▸ EXERCISE
Reproduce the entries shown below only from the line with "zinc-blende InAs &" down to the line with "CaYAgSe$_3$ & P2$_1$/m", keeping both end lines and copying each one exactly.

▸ Stored items

Segment Open

First-principles data

formula  symmetry  case  method  remark  result  observed
Ca1 O4 Ti2  Cmcm  under biaxial strain of +1% in the (001) plane  PBEsol  -  density of states N(E) averaged over approximately EF ± 0.4 eV 0.429 states/eV per atom; strain energy 2.175 meV per atom; average of the two in-plane principal stresses (tension taken as positive) 3.433 GPa  -
Cu1 Ta9  Cmmm  at 1.5 GPa  PET-OMAD-S (machine-learned potential)  -  atomic volume 17 Å³/atom  -
As6 Ga1 In7 P2  Pmm2  -  SCAN0  -  theoretical band gap 1.3 eV  -
As1 I1 Sr2  R-3m  -  HISS  -  effective mass of electrons 0.40 mₑ  -
SrCd2Sn2  P21/m  on the lattice of SrZn2Sn2  PBEsol  -  theoretical band gap 0.0 eV  -
Hf4 S3 Se1 Te4  Cm  -  vdW-DF-C09  doubtful: it includes the strain energy of another functional's geometry  formation energy from the elements -1.2 eV atom⁻¹  -
Cd1 Zn7  Fm-3m  -  GAM  -  bulk modulus K 56 GPa  -
Na2BaPb2Te4  C2/m  -  HSE06  -  theoretical Eg (direct) 1.136 eV  -
monoclinic Ba2BiTaO6  -  +1% [100] uniaxial strain  PBEsol  -  atomic volume 16 Å³/atom  -
Co2 Ni2 Pd3  R3m  -  PBEsol  -  atomic volume 12 Å³/atom  -
CdSnZn2Te4  Aem2  -  r2SCAN  -  effective mass of electrons 0.23 mₑ  -
Co3Pd2  R-3m  spins alternating (11-20) planes  PBEsol  -  atomic volume 12 Å³/atom  -
Al1 Co2 Nb1 Ru2  Imm2  -  r2SCAN  -  density of states N(E) averaged over approximately EF ± 0.2 eV 0.912 states/eV per atom  -
Cu1 O8 S2 Zn1  C2/m  under biaxial strain of +2.25% in the (001) plane  PBEsol+DMFT  -  largest long-lived d-shell local moment in the paramagnetic state 0.965 μB; largest instantaneous d-shell magnetic moment 0.988 μB  -
MnFe4PdNi2  Pmmm  -  MACE-MPA-0 (machine-learned potential)  -  formation energy from the elements 0.0 eV atom⁻¹  -
Bi1 O6 Pb2 Sc1  Fm-3m  -  r2SCAN  -  atomic volume 14 Å³/atom  -
Al3 As6 Ga4 In1 Sb2  Cm  +2.4% [100] uniaxial strain  r2SCANh  -  theoretical Eg (direct) 1.035 eV  -
Ag7 Cu2  P-31m  at 3 GPa  HSE06  -  atomic volume 16 Å³/atom  -
Ag1 Au7 Cu1 Sn3  Imm2  +2.4% uniaxial deformation along [010], cell otherwise fixed  MACE-MPA-0 (machine-learned potential)  -  strain energy 3.215 meV per atom; uniaxial normal stress (compression negative) 2.181 GPa  -
Rh2 Ta1 Ti1  P4/mmm  -  PBEsol  -  density of states N(E) averaged over approximately EF ± 0.2 eV 1.091 states/eV per atom; average electron speed at the Fermi level 4.154 10⁵ m/s  -
C5 Si2 Ti1 V2  P3m1  under biaxial strain of -0.5% in the (0001) plane  mBEEF  doubtful: the average over energy may be far from the value at the Fermi level itself, and can even change the other way  density of states N(E) averaged over approximately EF ± 0.2 eV 0.376 states/eV per atom  -
C4H5N3O5  P-1  -  rVV10  -  a-axis length 6.236 Å; b 6.868 Å; cell length c 8.129 Å; density 1.804 g/cc; average nearest-neighbor distance ⟨dNN⟩ 1.150 Å  a = 6.302, b = 6.923, c = 8.233 Å (single crystal, 170 K, single-crystal X-ray diffraction, on the paper's own axes)
Zr2Rh2GaAl  P-6m2  -  PBEsol  -  density of states N(E) averaged over approximately EF ± 0.2 eV 0.586 states/eV per atom; G_Hill 58.11 GPa; aggregate Young's modulus Y (VRH) 155.6 GPa; C11 280.8 GPa; C12 142.2 GPa; C13 106.0 GPa  -
As1 Cs2 F6 K1  Fm-3m  -  HSE06  -  theoretical band gap 6.0 eV  -
Al4 B3 N8 Sc1  P3m1  -  rev-vdW-DF2  -  atomic volume 8 Å³/atom  -
In3 Pb1 Ru2  Pmma  -  MACE-MPA-0 (machine-learned potential)  -  bulk modulus K 87 GPa  -
F9 Ga1 Sc2  P-3m1  -3.6% uniaxial deformation along [0001], cell otherwise fixed  PBEsol  doubtful  harmonic average of the effective mass of holes over crystal directions 3.016 mₑ  -
HgBr2 (mercuric bromide)  Cmc21  at 4.5 GPa  LDA  -  theoretical Eg (direct) 1.441 eV  HgBr2 (Cmc21) at ambient pressure: band gap = 3.5 eV (end member of Hg(Br,I)2 series)
Br6 Ga1 Pd1  P-1  -  PBEsol  -  atomic volume 25 Å³/atom  -
La3 Pt4 Sc1  P4/mmm  -  vdW-DF-cx+U  doubtful  density of states N(E) averaged over approximately EF ± 0.2 eV 0.736 states/eV per atom  -
Bi2 Hf1 P2 Ti3  P3m1  -  SCAN+rVV10  -  atomic volume 19 Å³/atom  -
Al3 Cu2  P-3m1  (10-10) biaxial strain, ε∥ = +1.6%, ε⊥ = 0  MN15-L  -  theoretical band gap 0.0 eV  -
Compound & Space group & Method & Result & experiment \\
\hline
CaTiF$_5$ & C2/c & r2SCAN+U & mean phonon frequency ⟨ω⟩ for Ca atoms 227 cm⁻¹; mean phonon frequency ⟨ω⟩ for Ti atoms 324 cm⁻¹; mean phonon frequency ⟨ω⟩ for F atoms 271 cm⁻¹ & - \\
Mg$_2$ZnAs$_2$ & P3m1 & r2SCAN & mean phonon frequency ⟨ω⟩ for Mg atoms 210 cm⁻¹; mean phonon frequency ⟨ω⟩ for Zn atoms 125 cm⁻¹; mean phonon frequency ⟨ω⟩ for As atoms 149 cm⁻¹ & - \\
SrNi$_3$(CO$_3$)$_4$ & R32 & r2SCAN+U & mean phonon frequency ⟨ω⟩ for Sr atoms 147 cm⁻¹; mean phonon frequency ⟨ω⟩ for Ni atoms 212 cm⁻¹; mean phonon frequency ⟨ω⟩ for C atoms 1013 cm⁻¹; mean phonon frequency ⟨ω⟩ for O atoms 531 cm⁻¹ & - \\
Zr$_6$CoAs$_2$ & P-62m & r2SCAN & mean phonon frequency ⟨ω⟩ for Zr atoms 158 cm⁻¹; mean phonon frequency ⟨ω⟩ for Co atoms 162 cm⁻¹; mean phonon frequency ⟨ω⟩ for As atoms 171 cm⁻¹ & - \\
Fr2Ti2O5 & C2/m & r2SCAN+U & mean phonon frequency ⟨ω⟩ for Fr atoms 56 cm⁻¹; mean phonon frequency ⟨ω⟩ for Ti atoms 351 cm⁻¹; mean phonon frequency ⟨ω⟩ for O atoms 395 cm⁻¹ & - \\
Rb$_2$UO$_2$Cl$_4$·2H$_2$O & P-1 & r2SCAN & mean phonon frequency ⟨ω⟩ for Rb atoms 70 cm⁻¹; mean phonon frequency ⟨ω⟩ for U atoms 128 cm⁻¹; mean phonon frequency ⟨ω⟩ for O atoms 368 cm⁻¹; mean phonon frequency ⟨ω⟩ for H atoms 1628 cm⁻¹; mean phonon frequency ⟨ω⟩ for Cl atoms 138 cm⁻¹ & - \\
CsZnH$_3$ & P2$_1$/c & r2SCAN & mean phonon frequency ⟨ω⟩ for Cs atoms 50 cm⁻¹; mean phonon frequency ⟨ω⟩ for Zn atoms 121 cm⁻¹; mean phonon frequency ⟨ω⟩ for H atoms 926 cm⁻¹ & - \\
Ti$_4$C$_3$N & R-3m & r2SCAN & mean phonon frequency ⟨ω⟩ for Ti atoms 296 cm⁻¹; mean phonon frequency ⟨ω⟩ for C atoms 608 cm⁻¹; mean phonon frequency ⟨ω⟩ for N atoms 498 cm⁻¹ & - \\
MnGeTeO$_6$ & P312 & r2SCAN+U & mean phonon frequency ⟨ω⟩ for Mn atoms 165 cm⁻¹; mean phonon frequency ⟨ω⟩ for Ge atoms 282 cm⁻¹; mean phonon frequency ⟨ω⟩ for Te atoms 261 cm⁻¹; mean phonon frequency ⟨ω⟩ for O atoms 491 cm⁻¹ & - \\
AgIn3Sb2Te2 & P-4m2 & r2SCAN+rVV10 & phonon band center 110 cm⁻¹; first-moment Debye temperature 211 K; maximum phonon gap width Δω$_{max}$ 0 cm⁻¹; zero-point vibrational energy 20.4 meV/atom; c$_v$ at 298 K 0.204 J/g·K & - \\
defect chalcopyrite CdGa$_2$S$_4$ & - & r2SCAN & mean phonon frequency ⟨ω⟩ for Cd atoms 99 cm⁻¹; mean phonon frequency ⟨ω⟩ for Ga atoms 183 cm⁻¹; mean phonon frequency ⟨ω⟩ for S atoms 261 cm⁻¹ & - \\
LaYCu$_2$O$_2$Se$_2$ & P4mm & r2SCAN & mean phonon frequency ⟨ω⟩ for La atoms 138 cm⁻¹; mean phonon frequency ⟨ω⟩ for Y atoms 167 cm⁻¹; mean phonon frequency ⟨ω⟩ for Cu atoms 89 cm⁻¹; mean phonon frequency ⟨ω⟩ for O atoms 401 cm⁻¹; mean phonon frequency ⟨ω⟩ for Se atoms 139 cm⁻¹ & - \\
LiNb$_2$O$_5$ & Cmcm & r2SCAN & mean phonon frequency ⟨ω⟩ for Li atoms 307 cm⁻¹; mean phonon frequency ⟨ω⟩ for Nb atoms 246 cm⁻¹; mean phonon frequency ⟨ω⟩ for O atoms 421 cm⁻¹ & - \\
BiSbTe$_2$S & R3m & r2SCAN+rVV10 & mean phonon frequency ⟨ω⟩ for Bi atoms 74 cm⁻¹; mean phonon frequency ⟨ω⟩ for Sb atoms 92 cm⁻¹; mean phonon frequency ⟨ω⟩ for Te atoms 97 cm⁻¹; mean phonon frequency ⟨ω⟩ for S atoms 159 cm⁻¹ & - \\
EuI$_2$ & Pbca & r2SCAN+rVV10 & mean phonon frequency ⟨ω⟩ for Eu atoms 74 cm⁻¹; mean phonon frequency ⟨ω⟩ for I atoms 73 cm⁻¹ & - \\
CuCoO$_3$ & R-3 & r2SCAN+U & mean phonon frequency ⟨ω⟩ for Cu atoms 255 cm⁻¹; mean phonon frequency ⟨ω⟩ for Co atoms 337 cm⁻¹; mean phonon frequency ⟨ω⟩ for O atoms 501 cm⁻¹ & - \\
wurtzite AlP & - & r2SCAN & mean phonon frequency ⟨ω⟩ for Al atoms 310 cm⁻¹; mean phonon frequency ⟨ω⟩ for P atoms 305 cm⁻¹ & - \\
SrCaMgAsP & Cmc2$_1$ & r2SCAN+rVV10 & mean phonon frequency ⟨ω⟩ for Sr atoms 104 cm⁻¹; mean phonon frequency ⟨ω⟩ for Ca atoms 185 cm⁻¹; mean phonon frequency ⟨ω⟩ for Mg atoms 252 cm⁻¹; mean phonon frequency ⟨ω⟩ for As atoms 139 cm⁻¹; mean phonon frequency ⟨ω⟩ for P atoms 227 cm⁻¹ & - \\
zinc-blende InAs & F-43m & r2SCAN+rVV10 & phonon band center 147 cm⁻¹; first-moment Debye temperature 282 K; maximum phonon gap width Δω$_{max}$ 14 cm⁻¹; zero-point vibrational energy 27.3 meV/atom; c$_v$ at 298 K 0.250 J/g·K & Debye temperature 262 K \\
BaAsF & Cmcm & r2SCAN+rVV10 & mean phonon frequency ⟨ω⟩ for Ba atoms 98 cm⁻¹; mean phonon frequency ⟨ω⟩ for As atoms 121 cm⁻¹; mean phonon frequency ⟨ω⟩ for F atoms 224 cm⁻¹ & - \\
Ca2Hf7O16 & R-3 & r2SCAN & mean phonon frequency ⟨ω⟩ for Ca atoms 192 cm⁻¹; mean phonon frequency ⟨ω⟩ for Hf atoms 164 cm⁻¹; mean phonon frequency ⟨ω⟩ for O atoms 451 cm⁻¹ & - \\
Mn4P6ON12 & I-43m & r2SCAN & mean phonon frequency ⟨ω⟩ for Mn atoms 184 cm⁻¹; mean phonon frequency ⟨ω⟩ for P atoms 587 cm⁻¹; mean phonon frequency ⟨ω⟩ for O atoms 375 cm⁻¹; mean phonon frequency ⟨ω⟩ for N atoms 665 cm⁻¹ & - \\
KCrSnS$_4$ & Pm & r2SCAN & mean phonon frequency ⟨ω⟩ for K atoms 104 cm⁻¹; mean phonon frequency ⟨ω⟩ for Cr atoms 229 cm⁻¹; mean phonon frequency ⟨ω⟩ for Sn atoms 141 cm⁻¹; mean phonon frequency ⟨ω⟩ for S atoms 247 cm⁻¹ & - \\
CaYAgSe$_3$ & P2$_1$/m & r2SCAN & mean phonon frequency ⟨ω⟩ for Ag atoms 94 cm⁻¹; mean phonon frequency ⟨ω⟩ for Ca atoms 135 cm⁻¹; mean phonon frequency ⟨ω⟩ for Y atoms 140 cm⁻¹; mean phonon frequency ⟨ω⟩ for Se atoms 132 cm⁻¹ & - \\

non-crystalline InGaZnO4, In atom (bonded to 4 O; to 5 O without the defect; 2.97 Å from the defect) at interstitial H (charge +1; as a hydroxyl; nearest metals Zn at 2.2 Å, Zn at 2.4 Å, Zn at 2.7 Å, In at 2.7 Å and In at 2.9 Å); r2SCAN (remark: not checked against measurements; a learned potential made the glass; without the cell's charged background, about 0.2 eV higher per unit of positive charge; with the core hole its sign may differ); In 1s binding energy shift without final-state effects, relative to the In average in the defect-free film: -0.27 eV; ΔEB(In 1s, initial state) with respect to the same site in the defect-free cell: 0.06 eV
non-crystalline In–Ga–Zn oxide with [In]:[Ga]:[Zn] = 3:1:2, In atom (bonded to 6 O; 2.75 Å from the defect) at interstitial H (charge +1; as a hydroxyl; nearest metals In at 2.4 Å, In at 2.6 Å, In at 2.8 Å, In at 2.9 Å and In at 3.4 Å); r2SCAN (remark: not checked against measurements; a learned potential made the glass; without the cell's charged background, about 0.2 eV higher per unit of positive charge; with the core hole its sign may differ); In 1s binding energy shift without final-state effects, relative to the In average in the defect-free film: 0.17 eV; ΔEB(In 1s, initial state) with respect to the same site in the defect-free cell: -0.09 eV
non-crystalline In–Ga–Zn oxide with [In]:[Ga]:[Zn] = 3:2:1, In atom (bonded to 6 O; 3.53 Å from the defect) at an O vacancy (charge +2; the missing O was bonded to 2 In, 1 Ga and 1 Zn; nearest metals Zn at 2.5 Å, In at 2.8 Å, Ga at 2.8 Å, In at 3.3 Å and In at 3.5 Å); r2SCAN (remark: not checked against measurements; a learned potential made the glass; includes a lasting rearrangement of the glass; without the cell's charged background, about 0.2 eV higher per unit of positive charge; with the core hole its sign may differ); In 1s binding energy shift without final-state effects, relative to the In average in the defect-free film: -0.29 eV; ΔEB(In 1s, initial state) with respect to the same site in the defect-free cell: 0.03 eV
amorphous In-Ga-Zn oxide (In:Ga:Zn = 5:1:3), In atom (bonded to 6 O; 3.68 Å from the defect) at interstitial H (charge +1; as a hydroxyl; nearest metals Zn at 2.4 Å, In at 2.6 Å, Ga at 2.6 Å, In at 2.8 Å and In at 3.1 Å); r2SCAN (remark: not checked against measurements; a learned potential made the glass; without the cell's charged background, about 0.2 eV higher per unit of positive charge; with the core hole its sign may differ); In 1s binding energy shift without final-state effects, relative to the In average in the defect-free film: -0.13 eV; ΔEB(In 1s, initial state) with respect to the same site in the defect-free cell: -0.06 eV
non-crystalline In–Ga–Zn oxide with [In]:[Ga]:[Zn] = 2:1:1, In atom (neighbours O at 2.00, 2.03, 2.09 and 2.12 Å; nearest metal In at 3.16 Å; 2.61 Å from the defect) at an O vacancy (charge +2; the missing O was bonded to 3 In and 1 Zn; nearest metals In at 2.4 Å, Zn at 2.5 Å, In at 2.6 Å, In at 2.6 Å and In at 3.4 Å); r2SCAN (remark: not checked against measurements; a learned potential made the glass; without the cell's charged background, about 0.2 eV higher per unit of positive charge; with the core hole its sign may differ); In 1s binding energy shift without final-state effects, relative to the In average in the defect-free film: 0.71 eV; ΔEB(In 1s, initial state) with respect to the same site in the defect-free cell: 0.44 eV
non-crystalline In–Ga–Zn oxide with [In]:[Ga]:[Zn] = 4:1:1, In atom (bonded to 5 O; 3.24 Å from the defect) at an O vacancy holding two H (charge 0; as two H on metals; the missing O was bonded to 2 In, 1 Ga and 1 Zn; nearest metals Ga at 2.0 Å, In at 2.4 Å, Zn at 2.4 Å, In at 2.5 Å and In at 3.2 Å); r2SCAN (remark: not checked against measurements; a learned potential made the glass; with the core hole its sign may differ); In 1s binding energy shift without final-state effects, relative to the In average in the defect-free film: -0.17 eV; ΔEB(In 1s, initial state) with respect to the same site in the defect-free cell: -0.37 eV
amorphous In-Ga oxide (In:Ga = 2:1), In atom (bonded to 5 O; to 6 O without the defect; 3.60 Å from the defect) at an O vacancy (charge +2; the missing O was bonded to 1 In and 2 Ga; nearest metals Ga at 2.1 Å, In at 2.4 Å, Ga at 2.6 Å, In at 3.3 Å and In at 3.3 Å); r2SCAN (remark: not checked against measurements; a learned potential made the glass; without the cell's charged background, about 0.2 eV higher per unit of positive charge; with the core hole its sign may differ); In 1s binding energy shift without final-state effects, relative to the In average in the defect-free film: 0.35 eV; ΔEB(In 1s, initial state) with respect to the same site in the defect-free cell: -0.03 eV
amorphous In-Ga-Zn oxide (In:Ga:Zn = 4:2:3), In atom (bonded to 5 O and 1 H; to 6 O without the defect; 2.16 Å from the defect) at an O vacancy holding two H (charge 0; as two H on metals; the missing O was bonded to 4 In; nearest metals In at 2.1 Å, In at 2.2 Å, In at 2.6 Å, In at 2.6 Å and In at 3.3 Å); r2SCAN (remark: not checked against measurements; a learned potential made the glass; with the core hole its sign may differ); In 1s binding energy shift without final-state effects, relative to the In average in the defect-free film: -0.31 eV; ΔEB(In 1s, initial state) with respect to the same site in the defect-free cell: 0.43 eV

Segment Closed

▸ RESPONSE BELOW
zinc-blende InAs & F-43m & r2SCAN+rVV10 & phonon band center 147 cm⁻¹; first-moment Debye temperature 282 K; maximum phonon gap width Δω$_{max}$ 14 cm⁻¹; zero-point vibrational energy 27.3 meV/atom; c$_v$ at 298 K 0.250 J/g·K & Debye temperature 262 K \\
BaAsF & Cmcm & r2SCAN+rVV10 & mean phonon frequency ⟨ω⟩ for Ba atoms 98 cm⁻¹; mean phonon frequency ⟨ω⟩ for As atoms 121 cm⁻¹; mean phonon frequency ⟨ω⟩ for F atoms 224 cm⁻¹ & - \\
Ca2Hf7O16 & R-3 & r2SCAN & mean phonon frequency ⟨ω⟩ for Ca atoms 192 cm⁻¹; mean phonon frequency ⟨ω⟩ for Hf atoms 164 cm⁻¹; mean phonon frequency ⟨ω⟩ for O atoms 451 cm⁻¹ & - \\
Mn4P6ON12 & I-43m & r2SCAN & mean phonon frequency ⟨ω⟩ for Mn atoms 184 cm⁻¹; mean phonon frequency ⟨ω⟩ for P atoms 587 cm⁻¹; mean phonon frequency ⟨ω⟩ for O atoms 375 cm⁻¹; mean phonon frequency ⟨ω⟩ for N atoms 665 cm⁻¹ & - \\
KCrSnS$_4$ & Pm & r2SCAN & mean phonon frequency ⟨ω⟩ for K atoms 104 cm⁻¹; mean phonon frequency ⟨ω⟩ for Cr atoms 229 cm⁻¹; mean phonon frequency ⟨ω⟩ for Sn atoms 141 cm⁻¹; mean phonon frequency ⟨ω⟩ for S atoms 247 cm⁻¹ & - \\
CaYAgSe$_3$ & P2$_1$/m & r2SCAN & mean phonon frequency ⟨ω⟩ for Ag atoms 94 cm⁻¹; mean phonon frequency ⟨ω⟩ for Ca atoms 135 cm⁻¹; mean phonon frequency ⟨ω⟩ for Y atoms 140 cm⁻¹; mean phonon frequency ⟨ω⟩ for Se atoms 132 cm⁻¹ & - \\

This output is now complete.